Not handing a report in on time. Omitting one of the instructed tasks completely. Handing in a report where any knitting errors prove difficult or time-consuming to correct. Handing in a report where four or more of the criteria for C have minor errors.

## Criteria for D

Minor errors in the criteria for C. For example: the report file does not knit, but errors are relatively easy to fix; report has grammatical or spelling errors; etc.

## Criteria for C

Your report will be readable, written in English, without grammatical or spelling errors. It will be submitted as an **RMarkdown** file, together with all data files needed to knit the report into a finished text. Your RMarkdown file will run on the lab computers without errors.

Your report will be subsetting the data using the code snippet on this page before any visualization or computation takes place.

Your report will describe general information about the dataset, including:

- Who collected the data?
- When?
- Where?
- Why?

You will include a suggestion of the kinds of questions the data was collected in order to answer. For instance, the *Iris* data we have looked could be said to have been collected to find methods for determining species for flower specimens.

You will describe the layout of the data:

- How many cases (observations)?
- How many variables? What are they? What do they contain? Are they numeric, ordinal, categorical or something else? (dates? times?)
- For each numeric variable give an appropriate measure of center, and an appropriate measure of spread.
- For each categorical variable give an overview of possible values. If there are only a few categories, list all – if there are many categories, tell us how many there are.
- Are there missing values? How are they encoded? How common are they? If there are missing values, include some number (count or percentage) that describes how much is missing in your description of each variable.

You will pick a handful of variables for more careful study. You should pick no more than 5 each of numeric and categorical variables. Fewer is fine, even recommended.

For each of the picked variables, produce detailed descriptions of their distributions. Include an appropriate plot to describe how the values of the variable distributes. Where appropriate evaluate whether you think variables have a normal distribution. Explain your reasoning.

For each pair of picked variables, describe how they relate to each other.
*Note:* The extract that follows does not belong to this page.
Computed values

According to PBEsol, Al1 Ga3 Hf4 in No. 47 has a density of states within about 0.2 eV of the Fermi level of 0.701 states/eV per atom. According to PBEsol, rock-salt ThC in No. 225 has a density of states within about 0.2 eV of the Fermi level of 0.528 states/eV per atom, a mean Fermi velocity of 4.368 10⁵ m/s, a shear modulus (Hill average) of 76.14 GPa, a Young's modulus (Hill average) of 193.8 GPa, an elastic constant C11 of 239.1 GPa and an elastic constant C12 of 93.29 GPa. According to PBEsol+D3(BJ), CuO in P42/mmc (+1.5% biaxial strain in the (001) plane) has a density of states within about 0.2 eV of the Fermi level of 0.546 states/eV per atom and a mean Fermi velocity of 3.061 10⁵ m/s. According to optB86b-vdW, P1 W1 in No. 194 (at 2.5 GPa, starting from the wurtzite structure) has a density of states within about 0.2 eV of the Fermi level of 0.948 states/eV per atom, a mean Fermi velocity of 4.115 10⁵ m/s and an enthalpy relative to the WC type structure of 795.8 meV/atom. At the PBE level, C2 Ta1 Ti1 in No. 166 shows a density of states within about 0.2 eV of the Fermi level of 0.302 states/eV per atom and a mean Fermi velocity of 6.634 10⁵ m/s. At the PBEsol level, Ca1 In2 Si2 in No. 99 ([001] axis strained by +1.5%, remaining dimensions unchanged) shows a density of states within about 0.2 eV of the Fermi level of 0.166 states/eV per atom, an energy relative to the unstrained cell of 0.856 meV/atom and a uniaxial stress, positive in tension of 0.914 GPa. According to PBEsol, NiRu2Co in P-6m2 has a density of states within about 0.2 eV of the Fermi level of 1.073 states/eV per atom, a mean Fermi velocity of 3.493 10⁵ m/s, a spin polarisation near the Fermi level of 5.90 %, a largest spin moment on one atom of 0.947 μB, a Drude plasma energy (mean over directions) of 6.297 eV and a Drude plasma energy (in the basal plane) of 7.026 eV. At the PBEsol level, cubic Laves phase YAl₂ ((001) biaxial strain, ε = +1%) shows a density of states within about 0.2 eV of the Fermi level of 0.596 states/eV per atom, an energy relative to the unstrained cell of 2.297 meV/atom and a mean in-plane stress, positive in tension of 1.960 GPa. According to PBEsol, Ag2 Au1 Sn3 in No. 42 (remark: doubtful) has a density of states within about 0.2 eV of the Fermi level of 0.352 states/eV per atom. According to PBEsol, InGaTe2 in R-3m has a density of states within about 0.2 eV of the Fermi level of 0.418 states/eV per atom, a mean Fermi velocity of 9.363 10⁵ m/s, a Drude plasma energy (mean over directions) of 6.602 eV, a Drude plasma energy (in the basal plane) of 6.677 eV, a Drude plasma energy (along c) of 6.450 eV and a resistivity times mean free path, ρλ (mean over directions) of 12.08 10⁻¹⁶ Ω m². At the LDA level, TaMo2 in Fmmm (on the lattice of WMo2) shows a density of states within about 0.2 eV of the Fermi level of 0.513 states/eV per atom and a mean Fermi velocity of 7.797 10⁵ m/s. At the PBE level, K2TaBiO6 in P4/mmm (on the lattice of K2TaNbO6) (remark: doubtful) shows a density of states within about 0.2 eV of the Fermi level of 0.110 states/eV per atom. According to PW91, CoPdSi2 in P21 (+2.4% uniaxial strain along [100], other dimensions held) has a density of states within about 0.2 eV of the Fermi level of 0.435 states/eV per atom. At the SCAN level, As2 Ga1 Tl1 in No. 123 (remark: doubtful: it relaxed to a cell whose proportions differ from the given one's by over 8%) shows a density of states within about 0.2 eV of the Fermi level of 0.374 states/eV per atom and a mean Fermi velocity of 8.748 10⁵ m/s. At the AM05 level, V₂GaN MAX phase (-1% axial strain in the [0001] direction) shows a density of states within about 0.2 eV of the Fermi level of 0.759 states/eV per atom. At the r2SCAN level, Ga2PCl in R-3m shows a density of states within about 0.2 eV of the Fermi level of 0.316 states/eV per atom. According to PBEsol, Hf1 Ni1 Si2 in No. 51 (keeping the HfPtSi₂ lattice) has a density of states within about 0.2 eV of the Fermi level of 0.454 states/eV per atom. At the PBE level, Mo1 Ru1 in No. 156 (keeping the RuNi lattice) shows a density of states within about 0.2 eV of the Fermi level of 0.880 states/eV per atom, a Drude plasma energy (mean over directions) of 7.251 eV, a Drude plasma energy (in the basal plane) of 7.862 eV, a Drude plasma energy (along c) of 5.841 eV, a resistivity times mean free path, ρλ (mean over directions) of 5.516 10⁻¹⁶ Ω m² and a resistivity times mean free path, ρλ (in the basal plane) of 4.635 10⁻¹⁶ Ω m². According to LDA, Cd3 S2 Sn1 Te2 in No. 123 (at 2 gigapascals) has a density of states within about 0.2 eV of the Fermi level of 0.209 states/eV per atom. At the PBE level, L10 AuPd (remark: doubtful) shows a density of states within about 0.2 eV of the Fermi level of 0.669 states/eV per atom and a mean Fermi velocity of 5.046 10⁵ m/s. According to LAK, Bi1 O3 Ru1 in No. 161 (+4.5% shear deformation between [0001] and [11̄00]) has a density of states within about 0.2 eV of the Fermi level of 0.616 states/eV per atom. At the PBE+D3(BJ) level, In2 Sb2 Se1 Te5 in No. 8 (keeping the Bi₂Sb₂SeTe₅ lattice) (remark: doubtful) shows a density of states within about 0.2 eV of the Fermi level of 0.246 states/eV per atom. According to revPBE, Al1 C1 Gd3 in No. 221 ((001) biaxial strain, ε = +1%) has a density of states within about 0.2 eV of the Fermi level of 0.512 states/eV per atom, a spin polarisation near the Fermi level of -27.45 % and a largest spin moment on one atom of 7.211 μB. At the PBEsol level, La1 Pt5 in No. 191 shows a density of states within about 0.2 eV of the Fermi level of 0.721 states/eV per atom. According to LDA, Ca4 Cd1 Li2 Zn1 in No. 166 ((0001) biaxial strain, ε = +3%) has a density of states within about 0.2 eV of the Fermi level of 0.974 states/eV per atom, an energy relative to the unstrained cell of 8.986 meV/atom and a mean in-plane stress, positive in tension of 1.875 GPa. At the PBE level, WC-type NbN ((0001) biaxial strain, ε = +1%) shows a density of states within about 0.2 eV of the Fermi level of 0.121 states/eV per atom, an energy relative to the unstrained cell of 4.654 meV/atom and a mean in-plane stress, positive in tension of 6.963 GPa. At the PW91 level, a sheet of Cr3 Se4 shows a density of states within about 0.2 eV of the Fermi level of 0.514 states/eV per atom, a spin polarisation near the Fermi level of 81.94 % and a largest spin moment on one atom of 3.484 μB. At the PBE level, hcp Cu in P63/mmc shows a density of states within about 0.2 eV of the Fermi level of 0.326 states/eV per atom and a mean Fermi velocity of 9.957 10⁵ m/s. At the PBEsol level, Al3 Co1 in No. 123 shows a density of states within about 0.2 eV of the Fermi level of 0.456 states/eV per atom and a mean Fermi velocity of 5.710 10⁵ m/s. Experiment gives Fe1 Ni3 (Pm-3m) an ordered moment of 2.97 μB (for Fe, neutron diffraction). At the PBE level, Fe1 Ni3 in No. 65 shows a density of states within about 0.2 eV of the Fermi level of 1.020 states/eV per atom, a spin polarisation near the Fermi level of -68.46 % and a largest spin moment on one atom of 2.674 μB. According to WC, C3 Hf2 N1 Zr2 in No. 166 ((101̄0) biaxial strain, ε = -0.8%) has a density of states within about 0.2 eV of the Fermi level of 0.167 states/eV per atom. According to PBEsol, Cu3 Ni1 Ru1 in No. 107 ((110) biaxial strain, ε = -0.8%) has a density of states within about 0.2 eV of the Fermi level of 0.999 states/eV per atom, an energy relative to the unstrained cell of 1.140 meV/atom and a mean in-plane stress, positive in tension of -1.812 GPa.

Where appropriate, produce plots, correlations, two-way tables.

## Criteria for B

For a B, your report fulfills **all** the criteria for an C, and has minor errors in the criteria for A.

## Criteria for A

For all relationships between two numerical variables, discuss if it is appropriate to fit a linear model. If it is appropriate, do so; evaluate the quality of the model. Provide plots to justify your statements.

Include a discussion that compares and contrasts possible presentations for your data: what options were you choosing between for plotting, for choosing measures of spread and center, and why did you pick the ones you used?

Include a critique of the original data collection. Given your understanding of **Why** the data was collected, does the data support learning about the questions you believe it was collected to answer? What would you like to see included in the dataset to better respond to these questions – leave feasibility aside: what is your wish list for extending the data?